Let me say this from the start, I think Open Source software is the way of the future. Let me also say that I am not a lawyer. On that point I find it incredibly ironic that the urban definition of the IANAL acronym disclaimer directly references the GPL. This is even taken one step further with another more ridiculous acronym created during a GPL discussion, which conclusively proves that giving acronym loving nerds a sniff of legal jargon is a recipe for disaster.
It also helps explain my point, the GPL isn’t the Open Source saviour some people think it is. I hate to list points, because the people feel they need to find a way to argue against each one rather than the logic as a whole, but I am going to do it anyway:
- Money = Evil – Any efforts to profit from Open Source development work is treated with scorn. Comments such as “To release a non-free program is always ethically tainted” frustrate me. Equally promoting an Open Source product does not give you licence to trash commercial software. They are your competitors, if you think you are on their level then treat them with respect.

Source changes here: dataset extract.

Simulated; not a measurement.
{"formula": "ZnInGaO4", "space_group": "R3m", "property": "point defect", "of": {"defect": "Au on Zn's site"}, "method": {"name": "r²SCAN supercell at one k-point, searched from several starting structures in PBEsol, corrected for its size, and set against HSE06's band edges, with the energies of the states that are stable or nearly so from a larger supercell of 175 atoms", "program": "VASP 6.6.1, with our DFT code for the band edges and the permittivity, and pydefect 0.10.1 for the correction", "known_error": "Twenty-nine levels of Ti to Cu, nearly all in tetrahedral semiconductors, were 0.2 eV from measured ones on average, but both in gaps of over 3.5 eV were 0.8 too high; formation energies were 0.5 eV off for Schottky and Frenkel pairs, nearly all in halides, and a like calculation of neutral oxygen vacancies was 0.8 eV off; those tests had no larger supercell and no 4d or 5d guest."}, "notes": ["Charges from +3 to −1 were calculated, in a supercell of 63 atoms whose images lie 9.9 Å apart. There, at one mean-value k-point, away from Γ, VASP relaxed 24 defect structures with PBEsol, and then, with r²SCAN, the best at each charge that the defect held. A relaxation stops, often at its first step in the second functional, once it is predicted to gain under 4 meV more in the first or 8 meV in the second, and that gain is counted. One that runs out of steps may have up to 50 meV left. The size correction (after Kumagai and Oba) uses a static permittivity of 9.4 to 13.0 by axis.", "Where Au has a partly filled d or f shell, its levels are less sure, since r²SCAN misplaces such a shell.", "O₂ is taken as no richer than at 1000 K and 1 bar, and all else is at 0 K.", "Spin–orbit coupling is left out, though it is strong in the 5d shell of Au, so any level or spin that involves that shell is less sure.", "The remaining notes are on the crystal's structure and ground state.", "The gap of an oxide of Zn, Cd, In or tetravalent Sn in r²SCAN is often half the real one."], "structure": {"cell": {"a": 3.311, "c": 25.764}, "sites": [["Zn", "3a", 0, 0, 0], ["In", "3a", 0, 0, 0.2157], ["Ga", "3a", 0, 0, 0.4316], ["O", "3a", 0, 0, 0.0977], ["O", "3a", 0, 0, 0.3553], ["O", "3a", 0, 0, 0.5074], ["O", "3a", 0, 0, 0.9235]], "relaxed_in": "r²SCAN", "starting_structure": "a calculated one from the Materials Project"}, "values": {"host_band_gap_eV": 3.01, "stable_charges": [2, 1, 0, -1], "transition_levels": [{"charges": "+2/+1", "above_valence_band_eV": 0.69, "below_conduction_band_eV": 2.32}, {"charges": "+1/0", "above_valence_band_eV": 2.04, "below_conduction_band_eV": 0.96}, {"charges": "0/-1", "above_valence_band_eV": 2.43, "below_conduction_band_eV": 0.58}], "formation_energy_with_fermi_level_at_valence_band_top_eV": {"+3": 1.13, "+2": 0.16, "+1": 0.85, "0": 2.89, "-1": 5.32}, "formation_energy_with_fermi_level_in_mid_gap_eV": 2.35, "growth_for_these_energies": {"favours_the_defect": "most", "chemical_potentials_from_elements_at_0_K_eV": {"Au": 0.0, "Zn": -2.17}, "in_equilibrium_with": ["the phases into which the crystal would decompose, in its place", "elemental Au", "O₂ gas at 1000 K and 1 bar", "solid ZnO from the Materials Project"]}, "unpaired_electrons": {"+2": 1, "+1": 0, "0": 1, "-1": 0}, "capture_of_a_carrier": {"charge_before": 0, "captures": "hole", "zero_phonon_line_eV": 2.04, "relaxation_energy_eV": 0.9, "mean_phonon_energy_meV": 51, "huang_rhys_factor": null, "classical_barrier_to_nonradiative_capture_eV": 0.36, "emission_peak_if_radiative_eV": 1.14, "emission_width_at_300_K_eV": 0.58}}, "ground_state": {"method": "r²SCAN", "program": "our DFT code", "energy_above_hull_meV_per_atom": 22, "magnetic_order": "none"}, "notes_on_the_results": {"notes": ["Aligned by the mean electrostatic potential, HSE06's valence-band top lies 0.96 eV below r²SCAN's, and its conduction-band bottom 0.29 eV above r²SCAN's, whose gap is 1.76 eV with the supercell's settings. Unless it is said below, a deep level stays put while those edges move, so its depth changes by that edge's shift.", "With r²SCAN, VASP also relaxed the states that are stable or nearly so in a larger supercell, of 175 atoms whose images lie 12.8 Å apart, and corrected them likewise. That changed their energies by −0.01 eV at +2, −0.06 eV at +1, −0.04 eV at 0 and +0.07 eV at −1. The results include those changes, while the structures, the relaxation that follows a capture and any other state's energy are the first cell's. Counting from the valence-band top, the first cell alone gave (+2/+1) at 0.73 eV; (+1/0) at 2.03 eV; (0/−1) at 2.32 eV. A still larger cell might move (0/−1) by up to as much again, either way.", "At a charge of +1, it has 4 O at 2.02 to 2.06 Å, where Zn had 4 O at 1.99 Å (of which 1 O is now 2.48 Å away), and lies 0.4 Å off the site. At a charge of 0, with one unpaired electron and 51% of the atoms' spin on one Au, it has 5 O at 2.07 to 2.33 Å, where Zn had 4 O at 1.99 Å. At a charge of +2, with one unpaired electron and 62% of the atoms' spin on one O and one Au, it has 5 O at 2.00 to 2.26 Å, where Zn had 4 O at 1.99 Å, and lies 0.3 Å off the site. At a charge of −1, it has 2 O at 1.97 to 2.02 Å, where Zn had 4 O at 1.99 Å (of which 2 O are now 2.68 Å away), and lies 0.8 Å off the site.", "These energies put the crystal 22 meV per atom above its competing phases of other formulas, which is within the functional's error, so it is taken as level with them, which narrows the chemical potentials' range or fixes them.", "At a charge of 0 the defect can capture a hole from the valence-band top, which frees 2.04 eV. The atoms then move, by 6.5 amu^½ Å in mass-weighted distance, and give 0.90 eV to phonons, so the emission peaks at 1.14 eV. Of that relaxation, 0.30 eV is the correction for the cell's size, mostly for the ions' polarisation beyond it. The motion and its forces are only those within the cell. By the forces that set off that motion, the phonons' mean energy is 51 meV, and so the Huang–Rhys factor is 18. That makes the band 0.50 eV wide at half its height in the cold, and 0.58 eV at 300 K. The two states' parabolas cross 0.36 eV up, which is the classical barrier to capture without light. Any error in HSE06's gap passes into these energies. Stiff modes rule the phonons' mean energy, and far softer ones the atoms' motion, so that Huang–Rhys factor can't be trusted. This isn't the light of a transition within Au's own d or f shells, which wasn't calculated. The hole is taken from its band's edge, though by this method it first traps itself in this crystal, by perhaps 0.25 eV, which would lower the zero-phonon line by as much. In our tests in GaN, this method's emission peaks were 0.15 to 0.9 eV too low.", "At a charge of +3, where it isn't stable, the last carriers may be the band's own, which only so small a cell holds near the defect. The size correction reaches 2.1 eV in the first supercell, so the energy at a charge of +3 is less sure. The level (+2/+1) lies inside r²SCAN's own valence band, and would leave the gap if it moved with that edge to HSE06's. Each charge's spin was chosen at a k-point that splits degenerate levels, and in PBEsol unless another came close there, so a higher one may be the true one. Only the nearest neighbours are listed, so longer bonds may be left out. HSE06 often makes so wide a gap too narrow, by a few tenths of an eV or, in the widest, by over 2 eV, so levels may lie further from one edge or both than is given, and one just inside the true gap may be missed. The edges' error also passes into the formation energies of charged states, and of those with a shallow or localised carrier.", "The functionals r²SCAN, HSE06 and DD-RSH-CAM agree that this defect can turn positive (a donor level) or negative (an acceptor level), and that it is stable at a charge of +2, +1, 0 and −1. A level counts here however deep it is, and needn't dope the crystal. Further charges may be stable in DD-RSH-CAM. Of the levels that can be compared, (+2/+1) differs most: r²SCAN, HSE06 and DD-RSH-CAM put it 23%, 12% and 32% of the way up their gaps, and differ by 20% of the gap. These results aren't independent: each hybrid starts from r²SCAN's structures and spins and tries no other charge, and r²SCAN takes HSE06's band edges.", "Across a series of dopants on Zn's site in this crystal, r²SCAN, HSE06 and DD-RSH-CAM mostly agree on the trend of the levels that all three give as values. Among 15 dopants, 74 pairs of those levels have the same charges and lie at least 5% of the gap apart in some functional, and all three put 62 of these pairs in the same order. That leaves out any level that one of them doesn't settle, on which they may agree less. On whether a dopant can turn positive, negative, both or neither anywhere in the gap, they agree for 13 of the 15 whose stable charges all three give."]}, "run_times": {"this_property": ["Our DFT code, r²SCAN single point (7 atoms, 121 k-points): 4 s on 4 vCPUs (AMD EPYC).", "Our DFT code, HSE06 single point with band energies (7 atoms, 121 k-points, bands at 3 k-points): 31 s on 16 vCPUs (AMD EPYC).", "Our DFT code, r²SCAN single point with band energies (7 atoms, 432 k-points, bands at 4 k-points): 5 s on 4 vCPUs (AMD EPYC).", "Our DFT code, r²SCAN DFPT Γ-point phonons, permittivity and Born charges with their ground state (7 atoms, 256 k-points, further k-points of its own for the field's response): 15 s on 16 vCPUs (AMD EPYC).", "pydefect, finite-size charge corrections, 29 runs: 1 to 3 s each on 4 vCPUs, summing to 59 s.", "Its runs, timed or not, include those on the perfect crystal, and any on an element, but not those behind its hull of competing phases."]}}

- Discourages Integration – The GPL is brilliant for making utilities. Compilers, databases and graphics programs are all essentially utilities that you interface with in a certain way, but never extend or deeply customise for your own purposes. Deep integration is one of the biggest competitive advantages that Open Source has over commercial software packages, so why make it hard? For example SugarCRM allows web service integration; but even modules, templates and dashlets that integrate within the existing API’s are considered to be covered under the GPL. Is this really a deep extension of the core product?

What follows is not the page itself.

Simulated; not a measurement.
{"formula": "NaDyTe2", "space_group": "R-3m", "property": "effective masses", "method": {"name": "r²SCAN+rVV10 without spin–orbit coupling or phonons, as the bare bands' conductivity masses, averaged over each edge's carriers at 300 K", "program": "Our DFT code and BoltzTraP2 26.3.1", "known_error": "We have no test with 4f electrons in the core, and in our tests against HSE06 with spin–orbit coupling, r²SCAN's mean masses were 8% off for the electrons of 12 semiconductors and 13% off for the holes of nine, which were mostly too light."}, "notes": ["A carrier's mass is the harmonic mean over directions.", "The distance to the next band is the least at one k-point, among the states within 0.1 eV of the edge.", "Spin–orbit coupling on its heavy atoms can change the masses markedly.", "Real 4f levels, which are left out, can lie within the gap, and then take the place of a band edge.", "Spin–orbit coupling splits a degenerate valence top, and can make the holes' density-of-states mass lighter.", "Coordinates of k are in the reciprocal axes of the conventional cell.", "The remaining notes are on the crystal's structure and ground state.", "Dy is calculated as trivalent, with its 4f electrons held in the core, so their moment and levels are left out. Its PAW file is pslibrary's, regenerated with an added f projector that was set by agreement with VASP.", "The gap in r²SCAN+rVV10 is typically 20 to 30% too narrow, by our tests.", "With spin–orbit coupling a gap in r²SCAN+rVV10 is usually too narrow, so it needn't be nearer the real one than the gap without.", "The ground state's values with spin–orbit coupling are our DFT code's without it, plus the changes that VASP finds in r²SCAN, since our DFT code can't add it with our PAW files that hold 4f electrons in the core."], "caution": "The crystal's structure or ground state is in some doubt; see the notes after the results.", "values": {"electron_mass_mₑ": 0.45, "electron_masses_by_direction_mₑ": {"in the ab plane": 0.39, "along c": 0.62}, "electron_density_of_states_mass_mₑ": 1.2, "effective_density_of_conduction_states_at_300_K_per_cm3": 3.5e+19, "conduction_bottom_at": "zone-boundary point k = (0, 0.5, 1)", "distance_to_the_next_conduction_band_eV": 2.06, "hole_mass_mₑ": 0.51, "hole_masses_by_direction_mₑ": {"in the ab plane": 0.37, "along c": 2.4}, "hole_density_of_states_mass_mₑ": 1.0, "effective_density_of_valence_states_at_300_K_per_cm3": 2.7e+19, "valence_top_at": "Γ", "distance_to_the_next_valence_band_eV": 0.0}, "structure": {"cell": {"a": 4.385, "c": 22.276}, "sites": [["Na", "3a", 0, 0, 0], ["Dy", "3b", 0, 0, 0.5], ["Te", "6c", 0, 0, 0.2451]], "relaxed_in": "r²SCAN+rVV10", "starting_structure": "a calculated one, made by putting other elements into a structure from the Materials Project or the Crystallography Open Database and relaxing it with the learned potential PET-OMat"}, "ground_state": {"method": "r²SCAN+rVV10", "program": "our DFT code", "energy_above_hull_meV_per_atom": 0, "magnetic_order_without_4f_moments": "none"}, "notes_on_the_results": {"notes": ["Two bands meet at the valence top, to within 5 meV.", "The remaining notes are on the crystal's structure and ground state.", "The ground state's band edges weren't searched for again with spin–orbit coupling, so its gap with that may be too wide."]}, "run_times": {"this_property": ["Our DFT code, r²SCAN+rVV10 single point with band energies, 6 runs (4 atoms, 81 k-points): from 12 s (bands at 58 k-points) to 34 s (bands at 320 k-points) on 4 vCPUs (Intel Xeon), summing to 2.6 min.", "BoltzTraP2, band interpolation and Boltzmann transport (4 atoms, 4 bands, 752 irreducible k-points): 31 s on 4 vCPUs (Intel Xeon).", "Together these used 12 vCPU-minutes."]}}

- Patent Protection – Patents are either loved or hated, usually depending on whether your name is on one or not. Regardless, the fact is that they are not going away. Open Source products are just as vulnerable to patent infringements and litigation as commercial software is. As the lines between Open Source and commercial work continue to blur, it is emerging that corporate indemnification is almost becoming a quality assurance stamp. A community cannot offer indemnification, so they really need to focus on their competitive advantages. Stay away from heavy duty licences that just muddy the waters for smaller businesses and institutions, don’t forget a hatred of licences seeded your whole industry!
As with anything legal there is no ironclad solution. As far as I can see the solution is to make it as easy as possible for people to contribute maximum value with minimum overheads and receive value for whatever purpose they desire. Rely on the fact that producing a commercial product that is 99% Open Source is not a safe, competitor-free business model!
RJack
Many open source licenses purport to establish an exclusive right for a preexisting author to control the distribution of all subsequently modifying author’s rights in the scope of the public domain (i.e. General Public License). This goal of open source licensing is not legally possible.
(1) Preemption
When a derivative work is created the copyright ownership subsists in a “preexisting” author and a “contributing” author. See 17 USC 103(b). The Copyright Act does not speak to the distribution of derivative works as a whole. The distribution of a derivative work requires the authorization of both the preexisting author and the contributing author.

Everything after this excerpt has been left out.